My husband and I recently celebrated our first year anniversary (May 23rd!). It has been a full year! I have enjoyed being a wife and not having to plan a wedding anymore! I’ve also learned a lot.
I’ve had a good start to my journey as Mrs. Sierra Fedorko, but I had to re-learn a lesson that can apply to anyone’s life, married or not.
I used to call myself a go-getter. The kind of person who confidently plunged into new things. It turns out, I’m confident with the things I know I do well, those that hold minimal risk of failure. I accept failure as long as I don’t believe I can succeed. I automatically cross off anything that doesn’t fall under my natural gifts and abilities. I don’t try to learn it. I give up before I even begin. I’m notorious for this. So much for being a confident, go-getter!
Leading up to marrying Ben, I convinced myself I couldn’t cook. Now, I do have some horror stories in the kitchen department, including a box cake that turned out flat and super oily brownies (stories for a different day!). But I had barely spent time in the kitchen. I just assumed that since I wasn’t a natural, I wouldn’t excel at it.

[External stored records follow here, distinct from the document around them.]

Compound	Theory	Remark	Valence band offset ΔE_v (positive if lower in the second layer) [eV]
GaSb/InPSb (Sb content 25%) heterojunction on a (110) GaP substrate	ML-HSE06 with spin–orbit coupling	this method failed a lab check	0.63
Ge/In0.125Al0.375Ga0.5As on Si0.75Ge0.25(001)	ML-HSE06 with spin–orbit coupling	this method failed a lab check	0.74
AlAs0.875Sb0.125/In0.9375Al0.0625P on In0.25Ga0.75As(001)	ML-HSE06 with spin–orbit coupling	this method failed a lab check	0.12
InGaP (In content 12.5%)/GaPSb (Sb content 31.25%) heterojunction on a (001) GaP substrate	ML-HSE06 with spin–orbit coupling	this method failed a lab check	-0.90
crystal	space group	case	theory	result
PdN2O6	P2_1/c	T = 300 K	ML-r2SCAN+rVV10	isotopically pure lattice thermal conductivity 2.72 W/(m K)
WHfLi2N4	Pc	T = 300 K	ML-r²SCAN	isotopically pure lattice thermal conductivity 11.1 W/(m K)
Mg2AlGaCoNi3O9	C2/c	at 300 K	ML-r²SCAN	isotopically pure lattice thermal conductivity 24.7 W/(m K)
MoLa2O6	P2_1/c	T = 300 K	ML-r²SCAN	isotopically pure lattice thermal conductivity 1.70 W/(m K)
Co2K3F7	C2	T = 300 K	ML-r2SCAN+U	isotopically pure lattice thermal conductivity 1.84 W/(m K)
Cu2ZnSiTeS3	Cm	at 300 K	ML-r²SCAN	isotopically pure lattice thermal conductivity 5.6 W/(m K)
La2ScH6I3	Pnnm	at 300 K	ML-r2SCAN+rVV10	isotopically pure lattice thermal conductivity 2.65 W/(m K)
GaSr3N3	P6_3/m	T = 300 K	ML-r²SCAN	isotopically pure lattice thermal conductivity 5.3 W/(m K)
GaPbAsO5	P3m1	T = 300 K	ML-r²SCAN	isotopically pure lattice thermal conductivity 1.51 W/(m K)
YSF	P4/nmm	at 300 K	ML-r²SCAN	isotopically pure lattice thermal conductivity 5.6 W/(m K)
Sr2P2Se6	Pm	T = 300 K	ML-r2SCAN+rVV10	isotopically pure lattice thermal conductivity 0.82 W/(m K)
RhGdO3	R-3	-	ML-r²SCAN	mean lattice thermal conductivity with one isotope of each element at 300 K by the Boltzmann equation in r2SCAN 9.3 W/(m K)
LuRbS2	R-3m	T = 300 K	ML-r²SCAN	isotopically pure lattice thermal conductivity 4.6 W/(m K)
Na6RbSbO6	C2	-	ML-r²SCAN	mean lattice thermal conductivity with one isotope of each element at 300 K by the Boltzmann equation in r2SCAN 2.42 W/(m K)
HgNa2Te	Fm-3m	-	ML-r²SCAN	mean lattice thermal conductivity with one isotope of each element at 300 K by the Boltzmann equation in r2SCAN 0.63 W/(m K)
PdFeTi2Sb2	I-42d	T = 300 K	ML-r²SCAN	isotopically pure lattice thermal conductivity 10.3 W/(m K)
Estimates, from a fitted model

ML-estimated band-gap energy [electronvolts]:
Cs4Zr3Se9.8Te4.2 1.50
terbium gallium sulfide Tb3Ga5S12 2.61
KAg3S2 1.29
Cs3B6ClO10 6.76
Cs0.5Rb0.5BaAsS4 2.86
magnesium cadmium arsenide Mg2CdAs2 1.09
Cs2Sn0.9In0.1I5.91 1.21
Ba0.95Sr0.05SiN2 4.02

{"formula": "Y3AlAg4Se8", "sg": "F-43m", "xc": "ML-HSE06+D3", "ΔHf [eV/atom]": -1.15}
{"formula": "Pd3CuAl2", "sg": "P-3m1", "case": "(11-20)-oriented surface", "xc": "ML-DFT-r2SCAN", "work function φ [eV]": 4.85}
A fitted model's guesses for materials that may not exist

| Compound | Functional | Remark | Hole barrier from the first layer into the second [eV] |
|---|---|---|---|
| GaAs/Al0.125Ga0.875As0.75P0.25 on Al0.5Ga0.5P(001) | ML-HSE06 + SOC | this method failed a lab check | 0.23 |
| In0.1875Ga0.8125As0.5625P0.4375/In0.3125Al0.6875As0.125P0.875 on InP(001) | ML-HSE06 + SOC | this method failed a lab check | 0.51 |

ML-r²SCAN gives amorphous Si0.46Sc0.28Y0.26O1.73 (remark: a learned potential made the glass) an estimated energy gap including band tails of 4.47 eV.
ML-r2SCAN+rVV10 predicts that the Ir(001)–TaC(110) interface (remark: this method failed a lab check) has an interfacial work of separation of 5.47 J/m^2.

Could we live off of chocolate chip cookies? After all, that entailed the extent of my culinary prowess. It became our joke, but I knew I had to learn. I was nervous about it. When I voiced my concern to Ben, he assured me that we could learn together. I didn’t marry a make-me-a-sandwich man, and I was thankful he’d learn alongside me. It comforted me.
So, we got married on a windy May day. I wore a pretty dress. We took a thousand+ photos. We said our vows. Happiness abounded. But do you want to know something?! The wedding day doesn’t last forever, and I had to buckle down and learn how to cook!
Remember, I had already accepted failure. I let fear stand in the way and put unnecessary limitations on myself. So my kitchen days began. I scoured Pinterest for easy recipes, I fumbled with pans and measuring cups, I had a horribly hilarious experience baking bread, and I made a surprising discovery.
I enjoyed cooking!
Wait a minute … how many times had I vocalized my inaptitude in the kitchen? How many times had I said how much I disliked cooking? How many times had I accepted failure, before making any true attempts to learn? So, so many times!
You can’t pick and choose when to exemplify confidence in life. It doesn’t mean doing only what you’re good at and avoiding anything new and different. Don’t pull a Sierra!
Understand that failure is inevitable, but don’t place limitations on yourself and accept defeat as the final word. I’m learning to tackle new things and exhibit confidence even in areas I struggle with. I now plunge in, knowing that failure means I can learn from my mistakes.
Being confident doesn’t mean I’ll thrive in everything. It means I refuse to limit myself to a little Sierra Box. I want to keep learning, undertaking challenges that scare me. And folks, cooking scared me! However, a year later, I have learned I love spending time in the kitchen. Can you imagine if I had gone on forever just believing that I was a terrible cook? I almost did.
These days, I experience more successes than failures in the kitchen, but the failures make for hilarious stories. All because I made myself learn something that didn’t flow naturally.
My advice? Don’t give up before you begin. Don’t be scared of failure. Confidently plunge into the things you don’t do well and let yourself learn. You may be pleasantly surprised!